__PROBLEM TO WORK ON__. Would you reproduce exactly the lines below from the one holding "Q: What does LDA" through the one holding "Q: What does PBEsol give for ordered", inclusive, and no others?

__DATA PROVIDED__.

DFT results

Calculations on ordered Sn0.5Ge0.5S in Pmn21 with rev-vdW-DF2 yield an average volume per atom of 22.7 Å3/atom.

DFT results

HfSiSe (P4/nmm, tetragonal), r2SCAN structure by LAK => specific Sharvin conductance, (001) plane 0.0753 ×10¹⁵ S/m², specific Sharvin conductance, (100) plane 0.304 ×10¹⁵ S/m², specific Sharvin conductance, (110) plane 0.276 ×10¹⁵ S/m², specific Sharvin conductance, (101) plane 0.288 ×10¹⁵ S/m², specific Sharvin conductance, (111) plane 0.269 ×10¹⁵ S/m²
DFT results

At the r2SCAN level, Co3Mn (space group P4/mmm, No. 123) shows a bulk modulus K of 175 GPa. At the r2SCAN level, Pt3Pr2Si5 (space group Ibam, No. 72) (remark: 4f levels left out) shows a computed band gap of 0.00 eV. At the r2SCAN+rVV10 shifted to the HSE06 gap level, Np2LiK2S6 (space group C2/m, No. 12) shows a refractive index in the long-wavelength limit of 2.70, an electronic dielectric constant of 7.29, a refractive index at 589 nm of 2.57, a birefringence in the long-wavelength limit of 1.070, a birefringence at 589 nm of 0.397 and a threshold energy for direct absorption of 1 per micrometer of 0.99 eV. At the r2SCAN level, Pd3Rh2La (space group Cmmm, No. 65) shows a La 5d partial density of states at the Fermi level per eV per La atom of 0.22, a La 4f partial density of states at the Fermi level per eV per La atom of 0.048, a Rh 4d partial density of states at the Fermi level per eV per Rh atom of 1.35 and a Pd 4d partial density of states at the Fermi level per eV per Pd atom of 0.54. According to r2SCAN+U, Ta2Mn2Ba6Na2O17 (space group P-3m1, No. 164) has an in-plane (ab) hole effective mass of 4.9 m_e and a m*h,∥c of 8.7 m_e. At the HSE06 level, Pt3U3Sb4 (space group I-43d, No. 220) shows a computed band gap of 1.06 eV. At the r2SCAN+rVV10 level, Ba2CsAt5 (space group Immm, No. 71) shows a computed band gap of 2.90 eV. According to r2SCAN, Ni2LiSi (space group Fm-3m, No. 225) has an average partial charge on lithium by Bader partitioning of 0.83 e, an average partial charge on nickel by Bader partitioning of -0.47 e and an average partial charge on silicon by Bader partitioning of 0.12 e. At the r2SCAN+rVV10 level, Rb2GeI2Cl2 (space group I4/mmm, No. 139) shows an occupied I 5p band center relative to the valence band maximum of -1.79 eV, an occupation n_3p per Cl atom of 5.5 and an occupied Cl 3p band center relative to the valence band maximum of -3.60 eV. According to r2SCAN, Ba2Sr3Ga2 (space group C2/m) (remark: metallic, and in good metals electrons carry most of the heat) has a Pugh's ratio B/G of 1.94, a longitudinal acoustic velocity of 2.63 km s⁻¹, a transverse wave speed cT of 1.45 km s⁻¹, a Debye sound velocity vD of 1.62 km s⁻¹, a Debye temperature θD of 137 K and a glass limit of κ_lat of 0.25 W/m·K. At the r2SCAN+U level, VZnFrP6O18 (space group P1, No. 1) shows a principal component of the electric field gradient at the francium site of 25.7 ×10²¹ V/m², a η of the EFG at Fr of 0.56, a principal component of the electric field gradient at the zinc site of -1.25 ×10²¹ V/m², a η of the EFG at Zn of 0.75, a Zn quadrupolar coupling magnitude of 3.68 MHz and a Zn NQR frequency ν_NQR (highest line) of 1.01 MHz. At the r2SCAN level, CsBaC2O6 (space group C2/c, No. 15) shows a minimum C–O interatomic distance of 1.27 Å, a minimum Ba–O interatomic distance of 2.70 Å and a minimum Cs–O interatomic distance of 3.12 Å. At the r2SCAN+rVV10 level, MnBa2S3 (space group Pnma, No. 62) shows an electron effective mass m* of 0.63 m_e. At the r2SCAN level, Ni19Tb3B10 (space group C2/m, No. 12) shows an ωp of 2.06 eV, a r.m.s. Fermi speed of 1.78 ×10⁵ m/s, a resistivity–mean free path product (ρλ) of 22.4 ×10⁻¹⁶ Ω m², a min. plasma freq. of 1.86 eV, a max. plasma freq. of 2.21 eV and a ρλ product along the best axis of 19.8 ×10⁻¹⁶ Ω m². According to r2SCAN+rVV10, C6H14N2O9 (space group C2/c, No. 15) has an electron effective mass m* of 4.00 m_e. At the r2SCAN+rVV10 level, C6H13Cl2NO2PtS (space group P-1, No. 2) shows an average partial charge on chlorine by Bader partitioning of -0.53 e.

DFT results

| Formula | Space group | Theory | Result |
|---|---|---|---|
| V4GeTe8 | F-43m | SevenNet-l3i5 (machine-learned potential) | Hill-averaged shear modulus GH 15.34 GPa; VRH-averaged elastic modulus E 41.24 GPa; elastic constant C11 60.52 GPa; elastic constant C12 35.82 GPa; elastic constant C44 17.74 GPa; Poisson's ratio (Hill) 0.344 |
| Co2Al2Ge | No. 164 | MACE-MPA-0 (machine-learned potential) | Hill-averaged shear modulus GH 84.65 GPa; VRH-averaged elastic modulus E 217.0 GPa; elastic constant C11 268.3 GPa; elastic constant C12 122.9 GPa; elastic constant C13 100.2 GPa; elastic constant C33 310.6 GPa |
| Ti5WGa2 | I4/mmm | PBEsol | Hill-averaged shear modulus GH 53.65 GPa; VRH-averaged elastic modulus E 143.0 GPa; elastic constant C11 240.0 GPa; elastic constant C12 76.89 GPa; elastic constant C13 114.2 GPa; elastic constant C33 191.3 GPa |
| Ca2AlNO2 | Cmc21 | SevenNet-l3i5 (machine-learned potential) | Hill-averaged shear modulus GH 33.03 GPa; VRH-averaged elastic modulus E 89.02 GPa; Poisson's ratio (Hill) 0.348; polycrystalline longitudinal sound velocity 7.053 km/s; polycrystalline transverse sound velocity 3.408 km/s; θD from elastic constants 463.4 K |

First-principles data

PBEsol gives rhombohedral Hg2AsI (R3m) a cell length a of 4.501 Å, a c of 22.86 Å, a ρ_calc of 7.490 g/cm3, a mean NN distance of 2.675 Å, a shortest As–neighbor distance in the first coordination shell of 2.531 Å and a d_max from As to its first coordination shell of 2.601 Å.
PBE predicts that hexagonal La2SSe2 (P-6m2) has a cell length a of 4.635 Å, a c of 9.438 Å, a ρ_calc of 4.425 g/cm3, a mean NN distance of 2.923 Å, a shortest La–neighbor distance in the first coordination shell of 2.676 Å and a d_max from La to its first coordination shell of 3.149 Å.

Within r²SCAN+D4, Bi3Mg4Rb [P4/mmm] is found to have an electron effective mass of 0.37 m_e.
Al5Co4Ir [P4/mmm] was studied in HSEsol, where its electronic density of states near the Fermi level (within about 0.2 eV) equals 0.216 states/eV per atom.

1. Mg3Zn2Se2Te3 (Imm2): TASK electron effective mass m* 0.27 m0
2. CsRb2Au3Sb2 (R-3m), constrained to the CsRb2Au3As2 lattice: evGW0@r2SCAN calculated Eg 1.50 eV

Q: What does LDA give for alpha-BeSO₄ (ε_biax = +1.2% in the (001) plane)?
A: The theoretical E_g (direct) is 7.239 eV.

Q: What does PBEsol give for B1 PbSe?
A: The orientation-averaged phonon thermal conductivity at 300 K is 1.958 W/(m·K) and the mean κ_lat of the monoisotopic crystal at T = 300 K is 1.968 W/(m·K).
Measurements on PbSe (Fm-3m) find a thermal conductivity of 1.7 W/(m K) (lattice part, approximate).

Q: What does PBEsol give for ordered Ge₀.₂₅Si₀.₇₅ (P3m1, trigonal)?
A: The cell parameter a is 3.863 Å, the cell parameter along the c axis is 12.77 Å, the density is 3.159 g/cm³ and the nearest-neighbor distance averaged over all atoms is 2.369 Å.

Q: What does r2SCAN give for L12 AuCu3 (Pm-3m)?
A: The volume per atom is 13.1 Å3/atom.
Experiment gives AuCu3 (Pm-3m) a volume of 13.08 Å³/atom (diffraction).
Calculated properties

Formula	Symmetry	observed	Functional	Result
NbMo5N6	C2/m	-	r2SCAN meta-GGA	lattice constant a 12.44 Å; lattice constant b 2.865 Å; lattice constant c 7.562 Å; density 8.961 g/cm³; mean distance to the nearest neighbour 2.166 Å; β of the conventional cell 115.5 °
SC16 AlAs	-	AlAs (F-43m): shear modulus = 44 GPa, Young's modulus = 116 GPa	DFT-LDA	shear modulus (Hill average) 45.03 GPa; Young's modulus (Hill average) 112.6 GPa; elastic constant C11 131.8 GPa; elastic constant C12 46.91 GPa; elastic constant C44 46.84 GPa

__FINISHED TASK__.
Q: What does LDA give for alpha-BeSO₄ (ε_biax = +1.2% in the (001) plane)?
A: The theoretical E_g (direct) is 7.239 eV.

Q: What does PBEsol give for B1 PbSe?
A: The orientation-averaged phonon thermal conductivity at 300 K is 1.958 W/(m·K) and the mean κ_lat of the monoisotopic crystal at T = 300 K is 1.968 W/(m·K).
Measurements on PbSe (Fm-3m) find a thermal conductivity of 1.7 W/(m K) (lattice part, approximate).

Q: What does PBEsol give for ordered Ge₀.₂₅Si₀.₇₅ (P3m1, trigonal)?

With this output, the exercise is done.